#### EXERCISE GOAL:
In the mailing-list thread about a Solr date field type problem, which tokenizer class does the "trickyDate" field type use?

#### SELECTED EXTRACT:
##########
You are viewing a plain text version of this content. The canonical link for it is here.
Posted to solr-user@lucene.apache.org by Peter Kiraly <pk...@tesuji.eu> on 2009/09/02 12:00:30 UTC

date field type problem

Hi Solr users,

I have a lots of dates from a library catalog in not
solr.DateField compatible format. I wrote a new <fieldType>
definition inside the solrconfig.xml, which creates
eg. 1991-01-01T00:00:01Z from the input '[c1991.]' string.
It works fine when I tried it with the typical values
in the http://localhost:8983/solr/admin/analysis.jsp,
but it always throws an exception, when I try to index
the records.

<fieldType name="trickyDate" class="solr.DateField"
  sortMissingLast="true" omitNorms="true">
  <analyzer>
    <tokenizer class="solr.KeywordTokenizerFactory"/>
    <filter class="solr.LowerCaseFilterFactory" />
    <filter class="solr.TrimFilterFactory" />
    <filter class="solr.PatternReplaceFilterFactory"
      pattern="sh..?wa \d\d? " replacement="" replace="first"/>
    <filter class="solr.PatternReplaceFilterFactory"
      pattern="june (\d\d), " replacement="" replace="first"/>
    <filter class="solr.PatternReplaceFilterFactory"
      pattern="september (\d\d), " replacement="" replace="first"/>
    <filter class="solr.PatternReplaceFilterFactory"
      pattern="(\D)" replacement="" replace="all"/>
    <filter class="solr.PatternReplaceFilterFactory"
      pattern="^(\d{4})\d*$" replacement="$1-01-01T00:00:01"
      replace="all"/>
  </analyzer>
</fieldType>

It is more than possible, that I misunderstand something. What I
like to do is to 'normalize' somehow the input data, and I thought
that it is more effective in the Solr side, than in the client.

Have you got any advise, how I may continue?

Péter


Re: date field type problem

Posted by Peter Kiraly <pk...@tesuji.eu>.
Hi,

the exception I received:

SEVERE: org.apache.solr.common.SolrException: Error while creating field 
'date_df{type=trickyDate,properties=indexed,stored,omitNorms,omitTf,multiValued,sortMissingLast}' 
from value 'c1991.'
        at org.apache.solr.schema.FieldType.createField(FieldType.java:190)
        at 
org.apache.solr.schema.SchemaField.createField(SchemaField.java:94)
        at 
org.apache.solr.update.DocumentBuilder.toDocument(DocumentBuilder.java:244)
        at 
org.apache.solr.update.processor.RunUpdateProcessor.processAdd(RunUpdateProcessorFactory.java:59)
        at 
org.apache.solr.handler.XMLLoader.processUpdate(XMLLoader.java:140)
        at org.apache.solr.handler.XMLLoader.load(XMLLoader.java:69)
        at 
org.apache.solr.handler.ContentStreamHandlerBase.handleRequestBody(ContentStreamHandlerBase.java:54)
        at 
org.apache.solr.handler.RequestHandlerBase.handleRequest(RequestHandlerBase.java:131)
        at org.apache.solr.core.SolrCore.execute(SolrCore.java:1333)
        at 
org.apache.solr.servlet.SolrDispatchFilter.execute(SolrDispatchFilter.java:303)
##########
#### DATASET:
Se -0.69 13.042 10.184
Se -14.048 9.014 10.291
Se -9.136 10.01 10.253

A slab (Mo27Se50W), relaxed in r2SCAN+rVV10:
78
Lattice="14.8664 8.5831 0 -14.8664 8.5831 0 0 0 17" pbc="T T F"
Se -14.119 8.525 6.563
Se -5.735 4.341 6.849
Se 4.124 4.295 6.833
Se 0.813 4.39 6.751
Se 4.194 10.018 6.844
Se 7.506 10.043 6.847
Se 10.833 10.052 6.81
Se 2.577 12.866 6.788
Se 5.84 12.891 6.842
Se -2.402 4.22 6.868
Se -10.866 7.169 6.868
Se -7.453 7.206 6.864
Se -4.11 7.197 6.854
Se -0.826 7.2 6.851
Se 2.512 7.177 6.865
Se 5.835 7.162 6.854
Se 9.158 7.197 6.85
Se 12.561 7.369 6.866
Se -9.202 10.029 6.872
Se -5.768 10.076 6.865
Se -2.43 10.101 6.856
Se 0.856 10.053 6.856
Se -7.39 12.895 6.864
Se -4.016 12.983 6.87
Se -0.672 13.056 6.861
Mo 1.569 2.135 7.36
Mo -2.381 2.215 8.495
Mo 4.03 2.484 8.542
Mo -7.402 5.282 8.506
Mo -4.087 5.273 8.504
Mo -0.809 5.284 8.505
Mo 2.5 5.254 8.515
Mo 5.818 5.257 8.513
Mo 9.151 5.299 8.508
Mo -12.807 7.449 8.497
Mo -9.143 8.128 8.513
Mo 0.843 8.135 8.507
Mo 4.183 8.124 8.509
Mo 7.496 8.136 8.506
Mo -5.772 8.158 8.51
Mo -2.458 8.171 8.509
Mo 10.816 8.185 8.504
Mo 13.908 8.788 8.498
Mo -7.455 10.992 8.514
Mo -4.08 11.049 8.509
Mo 2.542 10.954 8.505
Mo 5.845 10.983 8.505
Mo 9.151 11.016 8.502
Mo -0.763 11.061 8.506
Mo 4.174 13.808 8.504
Mo 1.137 13.901 8.502
Mo -2.334 13.992 8.504
W 1.564 2.151 9.579
Se -2.402 4.214 10.133
Se -10.872 7.165 10.141
Se 12.571 7.373 10.137
Se -4.012 12.986 10.144
Se -0.671 13.059 10.147
Se -5.733 4.338 10.159
Se 4.135 4.322 10.209
Se -7.449 7.2 10.155
Se -4.108 7.192 10.161
Se -0.823 7.198 10.163
Se 2.509 7.185 10.155
Se 5.839 7.169 10.165
Se 9.161 7.201 10.162
Se -9.189 10.022 10.171
Se 4.194 10.022 10.169
Se 7.508 10.045 10.162
Se -5.763 10.074 10.158
Se -2.427 10.102 10.159
Se 0.856 10.055 10.156
Se 10.839 10.055 10.189
Se -7.385 12.899 10.16
Se 2.575 12.869 10.219
Se 5.839 12.891 10.168
Se 0.817 4.374 10.27
Se -14.088 8.56 10.436

A slab (Mo27Se50W, net moment 2 μB), relaxed in r2SCAN+rVV10:
78
Lattice="14.8664 8.5831 0 -14.8664 8.5831 0 0 0 17" pbc="T T F"
Se -14.045 8.972 6.684
Se -9.106 10.008 6.715
Se 2.563 12.896 6.743
Se 0.895 4.141 6.763
Se -2.417 4.19 6.775
Se -5.745 4.337 6.801
Se 4.168 4.339 6.763
Se 7.493 4.334 6.809
Se -0.79 7.088 6.806
Se 2.518 7.118 6.823
Se -10.916 7.236 6.824
Se -7.459 7.207 6.815
Se -4.092 7.166 6.788
Se 5.85 7.158 6.817
Se 9.163 7.208 6.806
Se 12.561 7.365 6.785
Se 0.866 10.019 6.793
Se 4.183 10.004 6.795
Se 7.483 10.044 6.799
Se -5.721 10.058 6.788
Se -2.403 10.061 6.782
Se 10.813 10.055 6.773
Se 5.817 12.907 6.793
Se -4.004 12.977 6.808
Se -0.67 13.047 6.804
Mo -2.401 2.301 8.448
Mo 0.555 2.255 8.368
Mo -0.782 5.11 8.427
Mo -5.75 8.142 8.441
Mo -2.435 8.123 8.436
Mo 0.863 8.089 8.449
Mo 13.877 8.756 8.448
Mo -7.4 10.992 8.429
Mo -4.048 11.027 8.436
Mo -0.752 11.033 8.437
Mo 2.53 10.952 8.445
Mo 1.108 13.948 8.443
Mo -2.331 13.99 8.443
Mo 4.283 2.532 8.451
Mo 2.546 5.205 8.498
Mo 5.82 5.249 8.47
Mo -7.411 5.284 8.451
Mo -4.07 5.25 8.451
Mo 9.169 5.303 8.454
Mo -12.831 7.511 8.462
Mo 4.183 8.1 8.464
Mo 7.498 8.14 8.466
Mo -9.143 8.186 8.451
Mo 10.823 8.189 8.46
Mo 5.824 10.988 8.455
Mo 9.127 11.012 8.455
Mo 4.16 13.851 8.452
W 2.352 2.295 10.001
Se -2.407 4.208 10.12
Se -5.744 4.343 10.102
Se -0.799 7.092 10.066
Se -10.901 7.217 10.09
Se -7.45 7.21 10.086
Se -4.088 7.177 10.094
Se 2.509 7.161 10.114
Se 5.848 7.167 10.122
Se 9.171 7.202 10.117
Se 12.57 7.342 10.107
Se -9.075 10.043 10.122
Se 0.857 10.026 10.09
Se 4.175 10.02 10.114
Se -5.722 10.063 10.083
Se -2.404 10.061 10.087
Se 7.484 10.054 10.119
Se 10.815 10.073 10.127
Se -7.347 12.888 10.097
Se 2.555 12.891 10.144
Se 5.818 12.91 10.111
Se -3.994 12.962 10.075
Se -0.669 13.04 10.08
Se 0.869 4.28 10.235
Se 4.134 4.299 10.277
Se -14.023 8.869 10.316

A slab (Mo27Se50W), relaxed in r2SCAN+rVV10:
78
Lattice="14.8664 8.5831 0 -14.8664 8.5831 0 0 0 17" pbc="T T F"
Se 0.831 4.233 6.645
Se -2.477 4.312 6.648
Se -5.781 4.302 6.701
Se 2.533 7.101 6.746
Se -7.42 7.183 6.707
Se -4.115 7.189 6.672
Se -0.789 7.18 6.675
Se -10.799 7.36 6.713
Se -13.988 8.934 6.696
Se -9.027 10.009 6.655
Se 0.884 10.042 6.71
Se 4.155 10.032 6.735
Se 7.479 10.031 6.735
Se -5.735 10.064 6.702
Se -2.439 10.055 6.684
Se -4.082 12.942 6.732
Se -0.817 12.922 6.679
Se 5.74 12.939 6.73
Se 2.402 13.045 6.737
Se 4.117 4.172 6.83
Se 7.463 4.356 6.767
Se 5.839 7.129 6.779
Se 9.221 7.228 6.777
Se 10.923 10.063 6.754
Se -2.189 15.808 6.779
Mo 0.403 2.342 8.13
Mo -0.852 5.245 8.31
Mo -4.122 5.284 8.333
Mo -5.745 8.139 8.348
Mo -2.454 8.137 8.329
Mo -2.286 2.532 8.353
Mo 2.436 5.211 8.438
Mo 5.795 5.219 8.44
Mo -7.423 5.276 8.356
Mo 9.152 5.297 8.41
Mo 0.873 8.112 8.357
Mo 4.165 8.103 8.401
Mo 7.506 8.139 8.413
Mo -9.045 8.165 8.385
Mo 10.93 8.175 8.416
Mo -7.368 11.003 8.379
Mo -4.075 11.004 8.364
Mo -0.788 10.968 8.36
Mo 2.497 11.034 8.37
Mo 5.804 11.005 8.377
Mo 9.154 10.993 8.366
Mo -2.412 13.854 8.404
Mo 0.63 13.941 8.396
Mo 4.08 13.968 8.366
Mo -12.066 8.697 8.452
Mo -10.552 10.794 8.47
Mo -0.322 16.097 8.46
W 2.114 2.277 9.785
Se -5.76 4.318 10.004
Se -2.464 4.324 10.018
Se -7.384 7.168 10.017
Se -4.099 7.18 9.997
Se -0.818 7.172 9.976
Se 2.492 7.16 10.047
Se -10.76 7.284 10.045
Se -5.71 10.037 10.021
Se -2.435 10.023 10.013
Se 0.871 10.035 10.01
Se 4.147 10.059 10.03
Se 7.49 10.069 10.038
Se 10.941 10.092 10
Se -4.075 12.899 10.05
Se 5.751 12.948 9.999
Se 2.42 13.032 10.013
Se 0.692 4.339 10.106
Se 5.829 7.163 10.064
Se 9.219 7.225 10.051
Se -8.942 10.005 10.124
Se -7.375 12.903 10.058
Se -0.812 12.879 10.091
Se -2.223 15.774 10.086
Se 4.008 4.168 10.172
Se -13.842 8.682 10.355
##########
#### ANSWER TO THIS PROBLEM:
solr.KeywordTokenizerFactory